Reduced output of coal-based synthetic liquids in the Policy Case results from lower demand for diesel and other petroleum products and a lower selling price for the excess electricity generated at CTL plants. Relative to the Reference Case, coal consumption at CTL plants in the Policy Case is 50 million tons lower in 2025 and 61 million tons lower in 2030.

Economic Impacts

In the Policy Case, higher energy and food prices are projected to reduce economic activity (Table 9). Achieving 25-percent penetration of renewable fuels in both electricity generation and motor transportation leads to higher energy prices as consumers substitute more expensive renewable fuels for less expensive fossil fuels. Higher renewable fuel demand, in turn, increases the cost of key inputs and results in higher electricity and transportation prices.

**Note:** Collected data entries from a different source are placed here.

Relaxed structures: C9H5N

Biaxial strain was applied to C9H5N in the (001) plane. Positive strain is tensile. The atoms and the rest of the lattice relaxed, so that the only stress is the imposed one.

C9H5N (P-1), -0.75% biaxial strain in the (001) plane, relaxed in r2SCAN+D3(BJ):
{"group": "P-1", "cell": {"a": 3.733, "b": 8.711, "c": 10.205, "alpha": 103.44, "beta": 93.08, "gamma": 92.57}, "sites": [["C", "2i", 0.0325, 0.7627, 0.7516], ["C", "2i", 0.0723, 0.2346, 0.1374], ["C", "2i", 0.1433, 0.7566, 0.6269], ["C", "2i", 0.2414, 0.7499, 0.514], ["C", "2i", 0.3365, 0.8747, 0.3262], ["C", "2i", 0.3525, 0.7432, 0.3831], ["C", "2i", 0.4199, 0.3967, 0.8234], ["C", "2i", 0.4451, 0.8608, 0.1966], ["C", "2i", 0.4796, 0.6043, 0.3053], ["H", "2i", 0.1815, 0.2408, 0.0425], ["H", "2i", 0.2385, 0.9843, 0.3817], ["H", "2i", 0.3228, 0.5033, 0.8855], ["H", "2i", 0.435, 0.961, 0.1505], ["H", "2i", 0.4969, 0.4999, 0.3449], ["N", "2i", 0.435, 0.2715, 0.878]]}

C9H5N (P-1), -0.75% biaxial strain in the (001) plane, relaxed in r2SCAN+rVV10:
{"group": "P-1", "cell": {"a": 3.705, "b": 8.705, "c": 10.199, "alpha": 103.61, "beta": 93.34, "gamma": 92.64}, "sites": [["C", "2i", 0.0332, 0.763, 0.7521], ["C", "2i", 0.0714, 0.2341, 0.1368], ["C", "2i", 0.1437, 0.7566, 0.6272], ["C", "2i", 0.2417, 0.7498, 0.5142], ["C", "2i", 0.3362, 0.8748, 0.3263], ["C", "2i", 0.3526, 0.7432, 0.3832], ["C", "2i", 0.4202, 0.3974, 0.8237], ["C", "2i", 0.4446, 0.8605, 0.1965], ["C", "2i", 0.4795, 0.604, 0.3052], ["H", "2i", 0.1809, 0.2405, 0.0418], ["H", "2i", 0.238, 0.9847, 0.3821], ["H", "2i", 0.3231, 0.5043, 0.8861], ["H", "2i", 0.4343, 0.9609, 0.1505], ["H", "2i", 0.4972, 0.4995, 0.3447], ["N", "2i", 0.4358, 0.2721, 0.8783]]}

C9H5N (P-1), +0.75% biaxial strain in the (001) plane, relaxed in r2SCAN+D3(BJ):
{"group": "P-1", "cell": {"a": 3.79, "b": 8.842, "c": 10.146, "alpha": 104.34, "beta": 93.61, "gamma": 92.57}, "sites": [["C", "2i", 0.0299, 0.763, 0.7542], ["C", "2i", 0.0759, 0.235, 0.135], ["C", "2i", 0.1417, 0.7576, 0.6294], ["C", "2i", 0.2403, 0.7513, 0.5164], ["C", "2i", 0.3368, 0.8732, 0.3287], ["C", "2i", 0.3522, 0.7439, 0.3851], ["C", "2i", 0.4191, 0.3953, 0.8225], ["C", "2i", 0.4471, 0.8588, 0.1987], ["C", "2i", 0.4787, 0.6063, 0.3065], ["H", "2i", 0.1846, 0.2415, 0.0403], ["H", "2i", 0.239, 0.9817, 0.3847], ["H", "2i", 0.3219, 0.5009, 0.8851], ["H", "2i", 0.4379, 0.9574, 0.153], ["H", "2i", 0.495, 0.5035, 0.3456], ["N", "2i", 0.4336, 0.2722, 0.8765]]}

C9H5N (P-1), +1.5% biaxial strain in the (001) plane, relaxed in r2SCAN+D3(BJ):
{"group": "P-1", "cell": {"a": 3.818, "b": 8.908, "c": 10.127, "alpha": 104.81, "beta": 93.88, "gamma": 92.57}, "sites": [["C", "2i", 0.0287, 0.7631, 0.7549], ["C", "2i", 0.0773, 0.2353, 0.1345], ["C", "2i", 0.1409, 0.7581, 0.6303], ["C", "2i", 0.2396, 0.7521, 0.5175], ["C", "2i", 0.3368, 0.8725, 0.3301], ["C", "2i", 0.3519, 0.7442, 0.3862], ["C", "2i", 0.4188, 0.3945, 0.8218], ["C", "2i", 0.4476, 0.8579, 0.2001], ["C", "2i", 0.4784, 0.6074, 0.3071], ["H", "2i", 0.1857, 0.2421, 0.0399], ["H", "2i", 0.2389, 0.9805, 0.3862], ["H", "2i", 0.3214, 0.4996, 0.8845], ["H", "2i", 0.4388, 0.9556, 0.1545], ["H", "2i", 0.4944, 0.5054, 0.346], ["N", "2i", 0.433, 0.2724, 0.8755]]}

C9H5N (P-1), +1.5% biaxial strain in the (001) plane, relaxed in r2SCAN+rVV10:
{"group": "P-1", "cell": {"a": 3.789, "b": 8.903, "c": 10.13, "alpha": 105.09, "beta": 94.07, "gamma": 92.63}, "sites": [["C", "2i", 0.0295, 0.7635, 0.7555], ["C", "2i", 0.0763, 0.2348, 0.1338], ["C", "2i", 0.1411, 0.7583, 0.6309], ["C", "2i", 0.2398, 0.7521, 0.5179], ["C", "2i", 0.3366, 0.8726, 0.3307], ["C", "2i", 0.3515, 0.7443, 0.3866], ["C", "2i", 0.4194, 0.3953, 0.8217], ["C", "2i", 0.4465, 0.8575, 0.2006], ["C", "2i", 0.4788, 0.6072, 0.3074], ["H", "2i", 0.1851, 0.2419, 0.0393], ["H", "2i", 0.2383, 0.9809, 0.3873], ["H", "2i", 0.3219, 0.5007, 0.885], ["H", "2i", 0.4373, 0.9554, 0.1552], ["H", "2i", 0.4954, 0.505, 0.346], ["N", "2i", 0.4333, 0.2732, 0.8753]]}

C9H5N (P-1), +1.5% biaxial strain in the (001) plane, other dimensions held, relaxed in r2SCAN+D3(BJ):
{"group": "P-1", "cell": {"a": 3.818, "b": 8.908, "c": 10.185, "alpha": 104.05, "beta": 93.47, "gamma": 92.57}, "sites": [["C", "2i", 0.0269, 0.762, 0.7532], ["C", "2i", 0.0778, 0.2364, 0.1363], ["C", "2i", 0.1384, 0.757, 0.629], ["C", "2i", 0.2373, 0.7511, 0.5166], ["C", "2i", 0.3396, 0.8732, 0.33], ["C", "2i", 0.3497, 0.7442, 0.3861], ["C", "2i", 0.4232, 0.3937, 0.8205], ["C", "2i", 0.4509, 0.8593, 0.201], ["C", "2i", 0.4732, 0.6076, 0.3077], ["H", "2i", 0.1846, 0.2424, 0.0416], ["H", "2i", 0.2446, 0.9811, 0.3859], ["H", "2i", 0.3282, 0.4985, 0.8829], ["H", "2i", 0.4455, 0.9577, 0.1557], ["H", "2i", 0.486, 0.505, 0.3462], ["N", "2i", 0.4323, 0.2709, 0.8742]]}

C9H5N (P-1), +1.5% biaxial strain in the (001) plane, other dimensions held, relaxed in r2SCAN+rVV10:
{"group": "P-1", "cell": {"a": 3.789, "b": 8.902, "c": 10.184, "alpha": 104.21, "beta": 93.68, "gamma": 92.64}, "sites": [["C", "2i", 0.0282, 0.7623, 0.7536], ["C", "2i", 0.0768, 0.236, 0.1359], ["C", "2i", 0.1396, 0.7572, 0.6293], ["C", "2i", 0.2382, 0.7513, 0.5168], ["C", "2i", 0.3388, 0.8732, 0.33], ["C", "2i", 0.3502, 0.7443, 0.3861], ["C", "2i", 0.423, 0.3942, 0.8208], ["C", "2i", 0.4493, 0.8589, 0.2007], ["C", "2i", 0.4743, 0.6074, 0.3076], ["H", "2i", 0.1843, 0.2422, 0.0412], ["H", "2i", 0.2431, 0.9813, 0.386], ["H", "2i", 0.3277, 0.4994, 0.8834], ["H", "2i", 0.443, 0.9574, 0.1554], ["H", "2i", 0.4881, 0.5047, 0.3462], ["N", "2i", 0.4335, 0.2715, 0.8746]]}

Impacts on Energy and Aggregate Prices

Consumer energy prices in the Policy Case rise steadily for the first 10 years of the projection, to 13.0 percent above prices in the Reference Case—roughly one-quarter of the increase in overall consumer prices. The peak consumer price inflation occurs in 2025, when the renewable standards are met, then starts to subside. The inflation rate (year-to-year change in consumer prices) reaches 12.7 percent for consumer energy prices and 3.0 percent for overall consumer prices in 2025. As energy prices begin to recede, overall consumer prices stabilize to approximately 3.0 percent above Reference Case levels. Wholesale prices show similar patterns: peaking in 2025, then starting to stabilize at higher levels after 2025 (Figure 17).

GDP and Consumption Impacts

In general, higher delivered energy prices relative to a baseline reduce real output for the economy, energy consumption, and, indirectly, real consumer spending for other goods and services due to lower purchasing power. In the Policy Case, higher energy prices result in lower aggregate demand for goods and services and lower real GDP relative to the Reference Case (Figure 18). In the Policy Case, total discounted GDP losses,28 over the 2009 to 2030 time period are $296 billion (-0.12 percent) relative to the Reference Case. After energy prices peak in 2025, both real GDP and consumption begin to return to baseline levels.

Real GDP is a measure of what the economy produces; however, consumers ultimately are interested in their purchases of goods and services, or “consumption.” GDP and consumption impacts of a proposed policy can differ if the policy leads to changes in the level and shares of the GDP: consumption, investment, government expenditures, and net exports. In the Policy Case, cumulative discounted consumption losses relative to the Reference Case are $149 billion (-0.09 percent). Consumption impacts, like GDP impacts, generally grow over time; however, as energy price increases subside, consumption begins to return to the respective reference cases. On an undiscounted basis, GDP and consumption losses are much larger29 (Figure 18).

Industry and Employment Impacts

As energy prices increase, the energy-intensive sectors, including food, paper, bulk chemicals, petroleum refining, glass, cement, steel, and aluminum, show greater losses than the rest of the industrial sectors, reaching 4.3 percent below the Reference Case in 2030 in the main Policy Case. Figure 19 shows output losses for the industrial sector as a whole and for the energy-intensive industries in the Policy Case. The industrial value of shipments in the energy-intensive industries is down by 4.3 percent relative to the baseline in 2030, as higher inflation and lower demand impact industrial activity. Total non-farm employment is down by 0.1 percent in 2030, as a result of lower industrial activity.